DEFINE_CLASS(prepare_creds,
              struct cred *,
              if (_T) put_cred(_T),
              prepare_creds(), void)

DEFINE_FREE(put_cred, struct cred *, if (!IS_ERR_OR_NULL(_T)) put_cred(_T))

/**
 * current_cred - Access the current task's subjective credentials
 *
 * Access the subjective credentials of the current task.  RCU-safe,
 * since nobody else can modify it.
 */
#define current_cred() \
        rcu_dereference_protected(current->cred, 1)

/**
 * current_real_cred - Access the current task's objective credentials
 *
 * Access the objective credentials of the current task.  RCU-safe,
 * since nobody else can modify it.
 */
#define current_real_cred() \
        rcu_dereference_protected(current->real_cred, 1)

/**
 * __task_cred - Access a task's objective credentials
 * @task: The task to query
 *
 * Access the objective credentials of a task.  The caller must hold the RCU
 * readlock.
 *
 * The result of this function should not be passed directly to get_cred();
 * rather get_task_cred() should be used instead.
 */
#define __task_cred(task)       \
        rcu_dereference((task)->real_cred)

/**
 * get_current_cred - Get the current task's subjective credentials
 *
 * Get the subjective credentials of the current task, pinning them so that
 * they can't go away.  Accessing the current task's credentials directly is
 * not permitted.
 */
#define get_current_cred()                              \
        (get_cred(current_cred()))

/**
 * get_current_user - Get the current task's user_struct
 *
 * Get the user record of the current task, pinning it so that it can't go
 * away.
 */
#define get_current_user()                              \
({                                                      \
        struct user_struct *__u;                        \
        const struct cred *__cred;                      \
        __cred = current_cred();                        \
        __u = get_uid(__cred->user);                    \
        __u;                                            \
})

/**
 * get_current_groups - Get the current task's supplementary group list
 *
 * Get the supplementary group list of the current task, pinning it so that it
 * can't go away.
 */
#define get_current_groups()                            \
({                                                      \
        struct group_info *__groups;                    \
        const struct cred *__cred;                      \
        __cred = current_cred();                        \
        __groups = get_group_info(__cred->group_info);  \
        __groups;                                       \
})

#define task_cred_xxx(task, xxx)                        \
({                                                      \
        __typeof__(((struct cred *)NULL)->xxx) ___val;  \
        rcu_read_lock();                                \
        ___val = __task_cred((task))->xxx;              \
        rcu_read_unlock();                              \
        ___val;                                         \
})

#define task_uid(task)          (task_cred_xxx((task), uid))
#define task_euid(task)         (task_cred_xxx((task), euid))
#define task_ucounts(task)      (task_cred_xxx((task), ucounts))

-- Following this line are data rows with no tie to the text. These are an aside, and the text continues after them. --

AuAg3Pd4 (space group R-3m) was studied in DFT (LDA) (remark: doubtful: it includes the strain energy of another functional's geometry), where its E_mix (ref. PdAg and PdAu, both R-3m) equals -11.15 meV/atom.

Computed values

formula & space group & method & net magnetic moment [μB/atom] \\
\hline
orthorhombic Cs2Ag2TiTe4 & C222 & r2SCAN+rVV10 & 0.00 \\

Simulation summary

ScInY₂O₆ (R3, no. 146), (101̄0) biaxial strain, ε = -3% by r2SCAN0 -> theoretical minimum direct band gap 6.780 eV
Si₂GeSn (P4̄m2, no. 115), [001] axis strained uniaxially by -3% by HSE06@PBE -> theoretical minimum direct band gap 0.551 eV
Mo₂SSeTe₂ (P3m1, no. 156) by DFT-LDA -> theoretical minimum direct band gap 1.105 eV
ZrSnS2Se2 (P3m1) by B3LYP -> theoretical minimum direct band gap 2.438 eV
InGaN₂ (P4̄m2, no. 115), [110]–[001] shear strain: +5.4% by GW (G₀W₀@PBE) -> theoretical minimum direct band gap 0.804 eV [experimental value: In0.5Ga0.5N (alloy, wurtzite, P63mc): band gap = 1.75 eV (film, 295 K, optical absorption)]
Ag₆GaAlF₁₂ (R3̄m, no. 166) by HSE06@PBE -> theoretical minimum direct band gap 2.519 eV
PbGe₂SiO₈ (Pmmm, no. 47), constrained to the SnGe₂SiO₈ lattice by HSE06 hybrid DFT -> theoretical minimum direct band gap 2.295 eV
Al5GaN6 (P4/mmm) by MS2 -> theoretical minimum direct band gap 3.603 eV
2H-copper scandium oxide by GW (G₀W₀@PBEsol) -> theoretical minimum direct band gap 3.483 eV [experimental value: CuScO2 (3-layer polytype, R-3m): optical gap = 3.88 eV (powder, UV-vis absorption spectra)]
B2Al3P2As3 (Imm2) by HSE06 hybrid DFT -> theoretical minimum direct band gap 1.117 eV
BaSrZr₂O₆ (P4/mmm, no. 123), (001) in-plane biaxial strain of +1.5%, no out-of-plane cell relaxation by PBE0@PBE -> theoretical minimum direct band gap 6.012 eV
Li4SrSe2Br2 (P4/mmm), +1.5% uniaxial strain along [110], other dimensions held by HSE06@PBE -> theoretical minimum direct band gap 3.640 eV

At the SevenNet-l3i5 (machine-learned potential) level, Mg3 S1 Se2 (P3m1, No. 156) (-1% uniaxial strain along [11-20]) shows a strain-induced change in total energy of 0.396 meV atom⁻¹ and a longitudinal stress in uniaxial tension (+) or compression (−) of -0.495 GPa.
1. Ag3 S1 Te2 in Cmcm: r2SCAN+rVV10 optical dielectric constant (real part, 633 nm) 6.1, imaginary part of the dielectric function at 633 nm 5.3
2. Bi1 Ho1 Rb2 S4 in P2/m: r2SCAN+rVV10 effective mass of holes in the a direction 0.33 m_e, hole effective mass along the b axis 2.1 m_e, hole effective mass perpendicular to the ab plane 3.6 m_e
3. K2Cu3MgF12 in R-3m: r2SCAN V/N 14.3 Å³ per atom
4. Au2 Ba2 Pd1 in C2/m: r2SCAN electronic DOS at the Fermi energy 0.47 per eV per atom
5. C4H14Cl4CuN2 in P21/c: r2SCAN+rVV10 average electron effective mass 7.00 m_e
6. Ag2 Mg5 Sr1 in Immm: r2SCAN principal EFG component Vzz at the Sr site 4.82 ×10²¹ V/m², (Vxx − Vyy)/Vzz at the Sr site 0.03, Sr quadrupolar coupling magnitude 35.6 MHz, Sr NQR frequency ν_NQR (highest line) 5.93 MHz, principal EFG component Vzz at the Ag site -2.60 ×10²¹ V/m², (Vxx − Vyy)/Vzz at the Ag site 0.27
7. Br5 La1 Ra1 in C2/c: HSE06 calculated smallest direct gap 4.52 eV, calculated band gap with SOC 4.43 eV, calculated direct gap Eg,dir with spin-orbit coupling included 4.43 eV
8. Cu4 Pt3 Ti2 in C2/m: r2SCAN calculated band gap with SOC 0.00 eV
9. Ag1 Ba2 Cu1 in Pmc2_1: r2SCAN optical dielectric constant (real part, 633 nm) -6.9, imaginary part of the dielectric function at 633 nm 11
10. Co1 Ga2 S4 in I-4: r2SCAN valence-band separation Ev1 − Ev2 within the VBM spin channel 0.07 eV
11. Fe1 Mn1 Ni1 Sn1 in F-43m: r2SCAN V/N 13.7 Å³ per atom
12. Br6 In2 Sn1 Sr1 in R3: r2SCAN+rVV10 average electron effective mass 1.20 m_e
13. Al5 As3 Se3 in Pmm2: r2SCAN electron density-of-states effective mass 0.58 m_e, Nc at 300 K 1.1e+19 cm^-3, gap to the next-higher conduction band 0.02 eV, effective mass (holes) 1.1 m_e, mdh* 2.6 m_e, effective valence band density of states (300 K) 1e+20 cm^-3
14. Ga6 Rh4 Sr1 in P-6m2: r2SCAN plasma frequency ωp 4.06 eV, Fermi-surface rms average of vF 4.68 ×10⁵ m/s, ρλ 15.8 ×10⁻¹⁶ Ω m², lowest Drude plasma frequency 3.18 eV, maximum plasma energy ħω_p 5.40 eV, best-axis ρλ 9.99 ×10⁻¹⁶ Ω m²
15. Au1 In3 Ir2 Y3 in P-62m: r2SCAN Au–In nearest-neighbor distance 2.82 Å, Ir–In nearest-neighbor distance 2.83 Å, Y–Ir nearest-neighbor distance 3.01 Å
16. ZrGe2F8 in C2/m: HSE06 calculated smallest direct gap 5.77 eV, calculated band gap with SOC 5.64 eV
17. Ge4 La2 Ni1 Pd3 in P-4m2: r2SCAN (remark: metallic, and in good metals electrons carry most of the heat) B/G 3.34, longitudinal wave velocity 4.46 km/s, transverse elastic wave velocity vt 2.06 km/s, average sound velocity 2.32 km/s, ΘD 259 K, minimum lattice thermal conductivity 0.67 W/m-K
18. K4 Mo1 O12 U3 in I4/mmm: r2SCAN+U hole eff. mass (ab plane) 45 m_e, mh* along c 37 m_e
19. Mn8 Nb3 Ta1 in P1: r2SCAN ρλ product along the least favorable axis 30.0 ×10⁻¹⁶ Ω m², degree of spin polarization of the current -1 %
20. Al1 Ir1 V6 in Pm-3: r2SCAN modulus of rigidity (G) 98.6 GPa, tensile modulus 257 GPa, Poisson ratio (ν) 0.30, theoretical density 8.08 g/cc, bulk modulus B 215 GPa, universal elastic anisotropy index 0.17
21. Ag2 Ca4 Ge1 in R-3m: r2SCAN hyperbolic spectral bandwidth Δ(ħω) 0.00 eV, interband ε2 averaged over 800–2500 nm 29
22. Ga1 Ge2 La1 O7 in P2_1/c: r2SCAN Ga quadrupolar coupling magnitude 18.5 MHz, Ga NQR frequency ν_NQR (highest line) 10.3 MHz
23. Al1 Ni1 Ru1 Sc1 in Pmmm: r2SCAN color coordinate L* 77, colour parameter a* 1, b* coordinate in CIELAB colour space 11, C*ab 11
24. Al5 Si1 in Cmmm: r2SCAN (remark: metallic, and in good metals electrons carry most of the heat) Wiedemann–Franz electronic thermal conductivity at 300 K 150 W/m-K, B/G 2.91, longitudinal wave velocity 6.78 km/s, transverse elastic wave velocity vt 3.29 km/s, average sound velocity 3.70 km/s, ΘD 442 K, minimum lattice thermal conductivity 1.2 W/m-K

#define current_cred_xxx(xxx)                   \
({                                              \
        current_cred()->xxx;                    \
})

#define current_uid()           (current_cred_xxx(uid))
#define current_gid()           (current_cred_xxx(gid))
#define current_euid()          (current_cred_xxx(euid))
#define current_egid()          (current_cred_xxx(egid))
#define current_suid()          (current_cred_xxx(suid))
#define current_sgid()          (current_cred_xxx(sgid))
#define current_fsuid()         (current_cred_xxx(fsuid))
#define current_fsgid()         (current_cred_xxx(fsgid))
#define current_cap()           (current_cred_xxx(cap_effective))
#define current_user()          (current_cred_xxx(user))
#define current_ucounts()       (current_cred_xxx(ucounts))

extern struct user_namespace init_user_ns;
#ifdef CONFIG_USER_NS
#define current_user_ns()       (current_cred_xxx(user_ns))
#else
static inline struct user_namespace *current_user_ns(void)
{
        return &init_user_ns;
}
#endif


#define current_uid_gid(_uid, _gid)             \
do {                                            \
        const struct cred *__cred;              \
        __cred = current_cred();                \
        *(_uid) = __cred->uid;                  \
        *(_gid) = __cred->gid;                  \
} while(0)

#define current_euid_egid(_euid, _egid)         \
do {                                            \
        const struct cred *__cred;              \
        __cred = current_cred();                \
        *(_euid) = __cred->euid;                \
        *(_egid) = __cred->egid;                \
} while(0)

#define current_fsuid_fsgid(_fsuid, _fsgid)     \
do {                                            \
        const struct cred *__cred;              \
        __cred = current_cred();                \
        *(_fsuid) = __cred->fsuid;              \
        *(_fsgid) = __cred->fsgid;              \
} while(0)

#endif /* _LINUX_CRED_H */